Problem requirements – Please write out every line of the material exactly.

Supplied data –
::::::::::
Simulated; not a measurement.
{"formula": "GdPdSbO6", "space_group": "P312", "property": "effective masses", "method": {"name": "r²SCAN without spin–orbit coupling or phonons, as the bare bands' conductivity masses, averaged over each edge's carriers at 300 K", "program": "The DFT code and BoltzTraP2 26.3.1", "known_error": "We have no test on magnets or on bands as narrow as its holes', whose masses depend strongly on the functional, and whose real carriers often hop as small polarons."}, "notes": ["A carrier's mass is the harmonic mean over directions.", "The distance to the next band is the least at one k-point, among the states within 0.1 eV of the edge.", "A density-of-states mass is that of one band with both spins which would hold as many carriers.", "The moments are held in their order, which a real crystal may have lost at 300 K. Another order, even of nearly the same energy, can halve or double a heavy mass.", "Coordinates of k are in the reciprocal axes of the conventional cell.", "The remaining notes are on the crystal's structure and ground state.", "The gap in r²SCAN is typically 20 to 30% too narrow, by our tests.", "r²SCAN can choose the wrong magnetic order, or give one to a crystal that really has none."], "caution": "Some of these results are doubtful; see the notes after them.", "structure": {"cell": {"a": 5.199, "c": 4.969}, "sites": [["Gd", "1a", 0, 0, 0], ["Pd", "1d", "1/3", "2/3", 0.5], ["Sb", "1f", "2/3", "1/3", 0.5], ["O", "6l", 0.3607, 0.0015, 0.28]], "relaxed_in": "r²SCAN", "starting_structure": "a guess, made by putting other elements into another crystal's structure, and relaxing or resizing it with learned potentials"}, "values": {"electron_mass_mₑ": 2.5, "electron_masses_by_direction_mₑ": {"in the ab plane": 2.1, "along c": 3.9}, "electron_density_of_states_mass_mₑ": 2.6, "effective_density_of_conduction_states_at_300_K_per_cm3": 1e+20, "conduction_bottom_at": "near k = (0.33, 0.33, 0.21)", "distance_to_the_next_conduction_band_of_its_spin_eV": 0.3, "distance_to_the_conduction_bottom_of_the_other_spin_eV": 0.06, "hole_mass_mₑ": 3.5, "hole_masses_by_direction_mₑ": {"in the ab plane": 5.2, "along c": 2.1}, "hole_density_of_states_mass_mₑ": 8.6, "effective_density_of_valence_states_at_300_K_per_cm3": 6.3e+20, "valence_top_at": "M", "distance_to_the_next_valence_band_of_its_spin_eV": 0.06, "distance_to_the_valence_top_of_the_other_spin_eV": 0.02}, "ground_state": {"method": "r²SCAN", "program": "dft", "energy_above_hull_meV_per_atom": 0, "magnetic_order": "ferromagnetic", "kind_of_order_is_decided_in_this_method": false}, "notes_on_the_results": {"notes": ["HSE06 puts the valence top near k = (0.66, −0.31, 0.39), so the holes' masses may differ from these.", "The remaining notes are on the crystal's structure and ground state.", "The magnetic order is undecided, since the lowest states are too close to rank with confidence."]}, "run_times": {"this_property": ["r²SCAN single point with band energies, 5 runs (9 atoms, 384 k-points, spin-polarised): from 13 s (bands at 70 k-points) to 24 s (bands at 284 k-points) on 16 vCPUs, summing to 1.7 min.", "BoltzTraP2, band interpolation and Boltzmann transport (9 atoms, 9 bands, 455 irreducible k-points): 16 s on 4 vCPUs (AMD EPYC).", "Together these used 28 vCPU-minutes."]}}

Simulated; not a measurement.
{"formula": "PtTe5", "space_group": "P2/m", "property": "band gap", "method": {"name": "HSE06, without phonons or spin–orbit coupling, but for the values that name the coupling", "program": "dft", "known_error": "In our tests HSE06 closed several narrow gaps, of up to 0.3 eV, and an optical one of 0.75 eV. A zero can also be false where the real crystal has a lower symmetry."}, "notes": ["The calculation keeps the crystal's symmetry, so it could miss a gap that needs orbitals or charges to order, or atoms to pair."], "values": {"band_gap_eV": 0.0, "band_gap_with_spin_orbit_eV": 0.0}, "structure": {"cell": {"a": 5.139, "b": 4.115, "c": 8.27, "beta": 91.21}, "sites": [["Pt", "1a", 0, 0, 0], ["Te", "1f", 0, 0.5, 0.5], ["Te", "2m", 0.2623, 0, 0.288], ["Te", "2n", 0.2905, 0.5, 0.8847]], "relaxed_in": "r²SCAN+rVV10", "starting_structure": "a calculated one from the Alexandria database"}, "ground_state": {"method": "r²SCAN+rVV10", "program": "dft", "energy_above_hull_meV_per_atom": 39, "band_gap_eV": 0.0, "band_gap_with_spin_orbit_eV": 0.0, "magnetic_order": "none"}, "notes_on_the_results": {"notes": ["When HSE06 is made self-consistent with spin–orbit coupling, there is still no gap."]}, "run_times": {"this_property": ["HSE06 single point with band energies (6 atoms, 96 k-points, bands at 10 k-points): 2.7 min on 16 vCPUs (AMD EPYC).", "HSE06 single point (6 atoms, 96 k-points): 37 s on 16 vCPUs (AMD EPYC).", "r²SCAN+SOC single point with band energies (6 atoms, 150 k-points, with a search for the band edges over many further k-points): 26 s on 16 vCPUs (AMD EPYC).", "HSE06+SOC single point with band energies (6 atoms, 96 k-points, bands at 3 k-points): 57 min on 16 vCPUs (AMD EPYC).", "r²SCAN single point, 2 runs (6 atoms): 5 s (48 k-points) and 21 s (500 k-points) on 4 vCPUs (AMD EPYC).", "r²SCAN single point with band energies, 2 runs (6 atoms, 252 k-points): 15 s (bands at 354 k-points) and 18 s (bands at 1,180 k-points) on 16 vCPUs (AMD EPYC).", "r²SCAN single point with band energies, 2 runs (6 atoms, 252 k-points): 15 s (bands at 35 k-points) and 15 s (bands at 30 k-points) on 4 vCPUs (AMD EPYC).", "Together these used 16 vCPU-hours."]}}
::::::::::
Answer for this exercise –
Simulated; not a measurement.
{"formula": "GdPdSbO6", "space_group": "P312", "property": "effective masses", "method": {"name": "r²SCAN without spin–orbit coupling or phonons, as the bare bands' conductivity masses, averaged over each edge's carriers at 300 K", "program": "The DFT code and BoltzTraP2 26.3.1", "known_error": "We have no test on magnets or on bands as narrow as its holes', whose masses depend strongly on the functional, and whose real carriers often hop as small polarons."}, "notes": ["A carrier's mass is the harmonic mean over directions.", "The distance to the next band is the least at one k-point, among the states within 0.1 eV of the edge.", "A density-of-states mass is that of one band with both spins which would hold as many carriers.", "The moments are held in their order, which a real crystal may have lost at 300 K. Another order, even of nearly the same energy, can halve or double a heavy mass.", "Coordinates of k are in the reciprocal axes of the conventional cell.", "The remaining notes are on the crystal's structure and ground state.", "The gap in r²SCAN is typically 20 to 30% too narrow, by our tests.", "r²SCAN can choose the wrong magnetic order, or give one to a crystal that really has none."], "caution": "Some of these results are doubtful; see the notes after them.", "structure": {"cell": {"a": 5.199, "c": 4.969}, "sites": [["Gd", "1a", 0, 0, 0], ["Pd", "1d", "1/3", "2/3", 0.5], ["Sb", "1f", "2/3", "1/3", 0.5], ["O", "6l", 0.3607, 0.0015, 0.28]], "relaxed_in": "r²SCAN", "starting_structure": "a guess, made by putting other elements into another crystal's structure, and relaxing or resizing it with learned potentials"}, "values": {"electron_mass_mₑ": 2.5, "electron_masses_by_direction_mₑ": {"in the ab plane": 2.1, "along c": 3.9}, "electron_density_of_states_mass_mₑ": 2.6, "effective_density_of_conduction_states_at_300_K_per_cm3": 1e+20, "conduction_bottom_at": "near k = (0.33, 0.33, 0.21)", "distance_to_the_next_conduction_band_of_its_spin_eV": 0.3, "distance_to_the_conduction_bottom_of_the_other_spin_eV": 0.06, "hole_mass_mₑ": 3.5, "hole_masses_by_direction_mₑ": {"in the ab plane": 5.2, "along c": 2.1}, "hole_density_of_states_mass_mₑ": 8.6, "effective_density_of_valence_states_at_300_K_per_cm3": 6.3e+20, "valence_top_at": "M", "distance_to_the_next_valence_band_of_its_spin_eV": 0.06, "distance_to_the_valence_top_of_the_other_spin_eV": 0.02}, "ground_state": {"method": "r²SCAN", "program": "dft", "energy_above_hull_meV_per_atom": 0, "magnetic_order": "ferromagnetic", "kind_of_order_is_decided_in_this_method": false}, "notes_on_the_results": {"notes": ["HSE06 puts the valence top near k = (0.66, −0.31, 0.39), so the holes' masses may differ from these.", "The remaining notes are on the crystal's structure and ground state.", "The magnetic order is undecided, since the lowest states are too close to rank with confidence."]}, "run_times": {"this_property": ["r²SCAN single point with band energies, 5 runs (9 atoms, 384 k-points, spin-polarised): from 13 s (bands at 70 k-points) to 24 s (bands at 284 k-points) on 16 vCPUs, summing to 1.7 min.", "BoltzTraP2, band interpolation and Boltzmann transport (9 atoms, 9 bands, 455 irreducible k-points): 16 s on 4 vCPUs (AMD EPYC).", "Together these used 28 vCPU-minutes."]}}

Simulated; not a measurement.
{"formula": "PtTe5", "space_group": "P2/m", "property": "band gap", "method": {"name": "HSE06, without phonons or spin–orbit coupling, but for the values that name the coupling", "program": "dft", "known_error": "In our tests HSE06 closed several narrow gaps, of up to 0.3 eV, and an optical one of 0.75 eV. A zero can also be false where the real crystal has a lower symmetry."}, "notes": ["The calculation keeps the crystal's symmetry, so it could miss a gap that needs orbitals or charges to order, or atoms to pair."], "values": {"band_gap_eV": 0.0, "band_gap_with_spin_orbit_eV": 0.0}, "structure": {"cell": {"a": 5.139, "b": 4.115, "c": 8.27, "beta": 91.21}, "sites": [["Pt", "1a", 0, 0, 0], ["Te", "1f", 0, 0.5, 0.5], ["Te", "2m", 0.2623, 0, 0.288], ["Te", "2n", 0.2905, 0.5, 0.8847]], "relaxed_in": "r²SCAN+rVV10", "starting_structure": "a calculated one from the Alexandria database"}, "ground_state": {"method": "r²SCAN+rVV10", "program": "dft", "energy_above_hull_meV_per_atom": 39, "band_gap_eV": 0.0, "band_gap_with_spin_orbit_eV": 0.0, "magnetic_order": "none"}, "notes_on_the_results": {"notes": ["When HSE06 is made self-consistent with spin–orbit coupling, there is still no gap."]}, "run_times": {"this_property": ["HSE06 single point with band energies (6 atoms, 96 k-points, bands at 10 k-points): 2.7 min on 16 vCPUs (AMD EPYC).", "HSE06 single point (6 atoms, 96 k-points): 37 s on 16 vCPUs (AMD EPYC).", "r²SCAN+SOC single point with band energies (6 atoms, 150 k-points, with a search for the band edges over many further k-points): 26 s on 16 vCPUs (AMD EPYC).", "HSE06+SOC single point with band energies (6 atoms, 96 k-points, bands at 3 k-points): 57 min on 16 vCPUs (AMD EPYC).", "r²SCAN single point, 2 runs (6 atoms): 5 s (48 k-points) and 21 s (500 k-points) on 4 vCPUs (AMD EPYC).", "r²SCAN single point with band energies, 2 runs (6 atoms, 252 k-points): 15 s (bands at 354 k-points) and 18 s (bands at 1,180 k-points) on 16 vCPUs (AMD EPYC).", "r²SCAN single point with band energies, 2 runs (6 atoms, 252 k-points): 15 s (bands at 35 k-points) and 15 s (bands at 30 k-points) on 4 vCPUs (AMD EPYC).", "Together these used 16 vCPU-hours."]}}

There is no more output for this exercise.